[OpenAFS] mysterious afs fileserver issue

Nicholas Basila nbasila@bottlecapnotes.com
Wed, 24 Oct 2001 16:18:03 -0400


Hi,

    Today we had serious problem with our AFS cell. We're running
OpenAFS 1.1.1a on three sun E220s (all running Solaris 7, 64 bit). We
have several sparc boxes (all Ultra 10) running the AFS client (1.1.1a).
For the last couple of days, they've been experiencing high loads ...
init is taking more processor time than normal. We were in the process
of tracking down the problem when suddenly, one of our three AFS servers
(the control server, actually) had a fileserver process using about 97%
of the cpu. The load jumped up rather high. We don't have many users on
that server, maybe 20. I tried to restart the bos server and all the
other servers on it, but it would hang trying to stop it. I ended up
doing a shutdown -i6, but that also hung (trying to stop AFS, I would
imagine). I ended up sending it into PROM from the serial console and
synched and rebooted. The server is fine now (after it ran a salvage
operation on its AFS partition), and the clients don't seem to be
experiencing quite the load they were before. I didn't see anything
noticeable in any of the AFS or system logs. Has anyone experienced
anything like this?

Thanks,

Nicholas

DIRECTIONS:
a - Please list, in order, the five actions the writer of the AFS fileserver message took or tried on the troubled server, from "I tried to restart" through "rebooted".
b - According to the AFS fileserver message, roughly how much of the cpu was the fileserver process using?

MATERIAL PROVIDED:
- zinc-blende SiGe (F-43m), Zn on Si's site, an ordered alloy, in its lowest form at each charge: hybrid DFT (HSE06) (remark: not checked against measurements) formation energy change ΔE_form at the VBM for defect charge -2 and a -1.5% hydrostatic change in cell volume 30 meV, formation energy change ΔE_form at the VBM for defect charge -2 and a +1.5% hydrostatic change in cell volume -33 meV, change in defect formation energy at -2% biaxial strain in the (001) plane, most favorable orientation, charge state -2, Fermi level at the VBM -156 meV, change in defect formation energy at +2% biaxial strain in the (001) plane, most favorable orientation, charge state -2, Fermi level at the VBM -413 meV, ΔE_form (-1% strain, uniaxial stress ∥ [110], q = -2, E_F at VBM, most stable orientation) -131 meV, ΔE_form (+1% strain, uniaxial stress ∥ [110], q = -2, E_F at VBM, most stable orientation) -97 meV
- α-quartz SiO2 (P3221), interstitial Pt, in its lowest form at each charge: hybrid DFT (HSE06) (remark: not checked against measurements) formation energy relative to the unstrained crystal at -1.5% hydrostatic volume strain, defect charge 0 74 meV, formation energy relative to the unstrained crystal at +1.5% hydrostatic volume strain, defect charge 0 -72 meV, change in defect formation energy at -2% biaxial strain in the (001) plane for charge state 0 180 meV, change in defect formation energy at +2% biaxial strain in the (001) plane for charge state 0 -152 meV, change in defect formation energy at -1% strain under uniaxial stress along [100] for charge state 0, most favorable orientation 22 meV, change in defect formation energy at +1% strain under uniaxial stress along [100] for charge state 0, most favorable orientation -71 meV
- 4H-silicon carbide, complex of a C antisite on the Si site and a F atom occupying a C lattice site, in its lowest form at each charge: hybrid DFT (HSE06) (remark: not checked against measurements) formation energy change ΔE_form at the VBM for defect charge +2 and a -1.5% hydrostatic change in cell volume -84 meV, formation energy change ΔE_form at the VBM for defect charge +2 and a +1.5% hydrostatic change in cell volume 77 meV, change in defect formation energy at -2% biaxial strain in the (001) plane for charge state +2, with the Fermi level at the VBM -4 meV, change in defect formation energy at +2% biaxial strain in the (001) plane for charge state +2, with the Fermi level at the VBM 258 meV, ΔE_form (-1% strain, uniaxial stress ∥ [100], q = +2, E_F at VBM, most stable orientation) -1 meV, ΔE_form (+1% strain, uniaxial stress ∥ [100], q = +2, E_F at VBM, most stable orientation) 36 meV
- rock-salt ZrN (Fm-3m), H on N's site: DFT-PBEsol (remark: not checked against measurements) change in defect formation energy at -1.5% volumetric strain under hydrostatic deformation -4 meV, change in defect formation energy at +1.5% volumetric strain under hydrostatic deformation -2 meV, ΔE_f at -2% biaxial strain in the (001) plane -59 meV, ΔE_f at +2% biaxial strain in the (001) plane -47 meV, formation energy change ΔE_form (uniaxial stress ∥ [100], -1% strain) -9 meV, formation energy change ΔE_form (uniaxial stress ∥ [100], +1% strain) -8 meV
- wurtzite gallium nitride, Ru interstitial, in its lowest form at each charge: hybrid DFT (HSE06) (remark: not checked against measurements) formation energy change ΔE_form at the VBM for defect charge +2 and a -1.5% hydrostatic change in cell volume 248 meV, formation energy change ΔE_form at the VBM for defect charge +2 and a +1.5% hydrostatic change in cell volume -237 meV, change in defect formation energy at -2% biaxial strain in the (001) plane for charge state +2, with the Fermi level at the VBM 806 meV, change in defect formation energy at +2% biaxial strain in the (001) plane for charge state +2, with the Fermi level at the VBM -473 meV, ΔE_form (-1% strain, uniaxial stress ∥ [100], q = +2, E_F at VBM, most stable orientation) 208 meV, ΔE_form (+1% strain, uniaxial stress ∥ [100], q = +2, E_F at VBM, most stable orientation) -58 meV
- rock-salt titanium carbide, In atom occupying a Ti lattice site: DFT-PBEsol (remark: not checked against measurements) change in defect formation energy at -1.5% volumetric strain under hydrostatic deformation 185 meV, change in defect formation energy at +1.5% volumetric strain under hydrostatic deformation -180 meV, ΔE_f at -2% biaxial strain in the (001) plane 376 meV, ΔE_f at +2% biaxial strain in the (001) plane -377 meV, formation energy change ΔE_form (uniaxial stress ∥ [100], -1% strain) 76 meV, formation energy change ΔE_form (uniaxial stress ∥ [100], +1% strain) -78 meV
- germanium-I, substitutional Cr, in its lowest form at each charge: hybrid DFT (HSE06) (remark: a doubtful electronic state) formation energy change ΔE_form at the VBM for defect charge -2 and a -1.5% hydrostatic change in cell volume 54 meV
- L12 scandium trialuminide, P atom occupying an Al lattice site: DFT-PBEsol (remark: not checked against measurements) change in defect formation energy at -1.5% volumetric strain under hydrostatic deformation -29 meV, change in defect formation energy at +1.5% volumetric strain under hydrostatic deformation 26 meV, formation energy shift under -2% in-plane biaxial strain on (001), energetically preferred orientation -178 meV, formation energy shift under +2% in-plane biaxial strain on (001), energetically preferred orientation -17 meV, formation energy at -1% strain under [100] uniaxial stress relative to the unstrained crystal, energetically most favourable orientation -34 meV, formation energy at +1% strain under [100] uniaxial stress relative to the unstrained crystal, energetically most favourable orientation -31 meV
- m-hafnium oxide, complex of a F atom occupying an O lattice site and a N interstitial, in its lowest form at each charge: hybrid DFT (HSE06) (remark: the pair may not be bound; not checked against measurements) formation energy change ΔE_form at the VBM for defect charge +2 and a -1.5% hydrostatic change in cell volume 64 meV, formation energy change ΔE_form at the VBM for defect charge +2 and a +1.5% hydrostatic change in cell volume -80 meV, change in defect formation energy at -2% biaxial strain in the (001) plane for charge state +2, with the Fermi level at the VBM 62 meV, change in defect formation energy at +2% biaxial strain in the (001) plane for charge state +2, with the Fermi level at the VBM -133 meV, strain-induced shift in formation energy for charge state q = +2 with E_F at the valence band maximum, uniaxial stress along [100], ε = -1% -27 meV, strain-induced shift in formation energy for charge state q = +2 with E_F at the valence band maximum, uniaxial stress along [100], ε = +1% 24 meV
- B20 CoSi (P213), S on Si's site: DFT-PBEsol (remark: not checked against measurements) change in defect formation energy at -1.5% volumetric strain under hydrostatic deformation 6 meV, change in defect formation energy at +1.5% volumetric strain under hydrostatic deformation -8 meV, ΔE_f at -2% biaxial strain in the (001) plane -20 meV, ΔE_f at +2% biaxial strain in the (001) plane -45 meV, formation energy change ΔE_form (uniaxial stress ∥ [100], -1% strain) -2 meV, formation energy change ΔE_form (uniaxial stress ∥ [100], +1% strain) -6 meV
- α-alumina, oxygen divacancy, in its lowest form at each charge: hybrid DFT (HSE06) (remark: the supercell may bias an open shell's anisotropy; not checked against measurements) formation energy change ΔE_form at the VBM for defect charge +1 and a -1.5% hydrostatic change in cell volume -6 meV, formation energy change ΔE_form at the VBM for defect charge +1 and a +1.5% hydrostatic change in cell volume -6 meV, change in defect formation energy at -2% biaxial strain in the (001) plane for charge state +1, with the Fermi level at the VBM -24 meV, change in defect formation energy at +2% biaxial strain in the (001) plane for charge state +1, with the Fermi level at the VBM 131 meV, ΔE_form (-1% strain, uniaxial stress ∥ [100], q = +1, E_F at VBM, most stable orientation) -17 meV, ΔE_form (+1% strain, uniaxial stress ∥ [100], q = +1, E_F at VBM, most stable orientation) 15 meV
- anatase titanium dioxide, complex of a Ti vacancy and a H interstitial, in its lowest form at each charge: hybrid DFT (HSE06) (remark: not checked against measurements) formation energy change ΔE_form at the VBM for defect charge -3 and a -1.5% hydrostatic change in cell volume 56 meV, change in defect formation energy at -2% biaxial strain in the (001) plane for charge state -3, with the Fermi level at the VBM 472 meV, ΔE_form (-1% strain, uniaxial stress ∥ [100], q = -3, E_F at VBM, most stable orientation) 107 meV
- IGZO (P2/m), complex of a Li atom occupying a Zn lattice site and a Si atom occupying a Ga lattice site, with its cations ordered, in its lowest form at each charge: hybrid DFT (HSE06) (remark: the supercell may bias an open shell's anisotropy; not checked against measurements) formation energy change ΔE_form at the VBM for defect charge +1 and a -1.5% hydrostatic change in cell volume -22 meV, formation energy change ΔE_form at the VBM for defect charge +1 and a +1.5% hydrostatic change in cell volume 8 meV, change in defect formation energy at -2% biaxial strain in the (001) plane for charge state +1, with the Fermi level at the VBM -403 meV, change in defect formation energy at +2% biaxial strain in the (001) plane for charge state +1, with the Fermi level at the VBM 345 meV, strain-induced shift in formation energy for charge state q = +1 with E_F at the valence band maximum, uniaxial stress along [100], ε = -1% -27 meV, strain-induced shift in formation energy for charge state q = +1 with E_F at the valence band maximum, uniaxial stress along [100], ε = +1% 24 meV
- ordered Hf0.5Zr0.5O2 (Pc), complex of a W atom occupying a Hf lattice site and a Hf vacancy, an ordered alloy, in its lowest form at each charge: hybrid DFT (HSE06) (remark: the supercell may bias an open shell's anisotropy; not checked against measurements) formation energy change ΔE_form at the VBM for defect charge -3 and a -1.5% hydrostatic change in cell volume 99 meV, change in defect formation energy at -2% biaxial strain in the (001) plane for charge state -3, with the Fermi level at the VBM -53 meV, strain-induced shift in formation energy for charge state q = -3 with E_F at the valence band maximum, uniaxial stress along [100], ε = -1% -53 meV
- c-boron nitride, N vacancy, in its lowest form at each charge: hybrid DFT (HSE06) (remark: not checked against measurements) formation energy relative to the unstrained crystal at -1.5% hydrostatic volume strain, defect charge 0 -54 meV, formation energy relative to the unstrained crystal at +1.5% hydrostatic volume strain, defect charge 0 43 meV, strain-induced change in formation energy of the defect in charge state 0, most favourable orientation, (001) biaxial strain of -2% -488 meV, change in defect formation energy at -1% strain under uniaxial stress along [110] for charge state 0, most favorable orientation -118 meV, change in defect formation energy at +1% strain under uniaxial stress along [110] for charge state 0, most favorable orientation -29 meV
- MnP-type nickel monosilicide, Sc atom occupying a Ni lattice site: DFT-PBEsol (remark: not checked against measurements) change in defect formation energy at -1.5% volumetric strain under hydrostatic deformation 224 meV, change in defect formation energy at +1.5% volumetric strain under hydrostatic deformation -220 meV, ΔE_f at -2% biaxial strain in the (001) plane 204 meV, ΔE_f at +2% biaxial strain in the (001) plane -271 meV, formation energy change ΔE_form (uniaxial stress ∥ [100], -1% strain) 40 meV, formation energy change ΔE_form (uniaxial stress ∥ [100], +1% strain) -41 meV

REPLIES:
a -
- Tried to restart the bos server and all the other servers on it
- Did a shutdown -i6
- Sent it into PROM from the serial console
- Synched
- Rebooted

b - About 97%.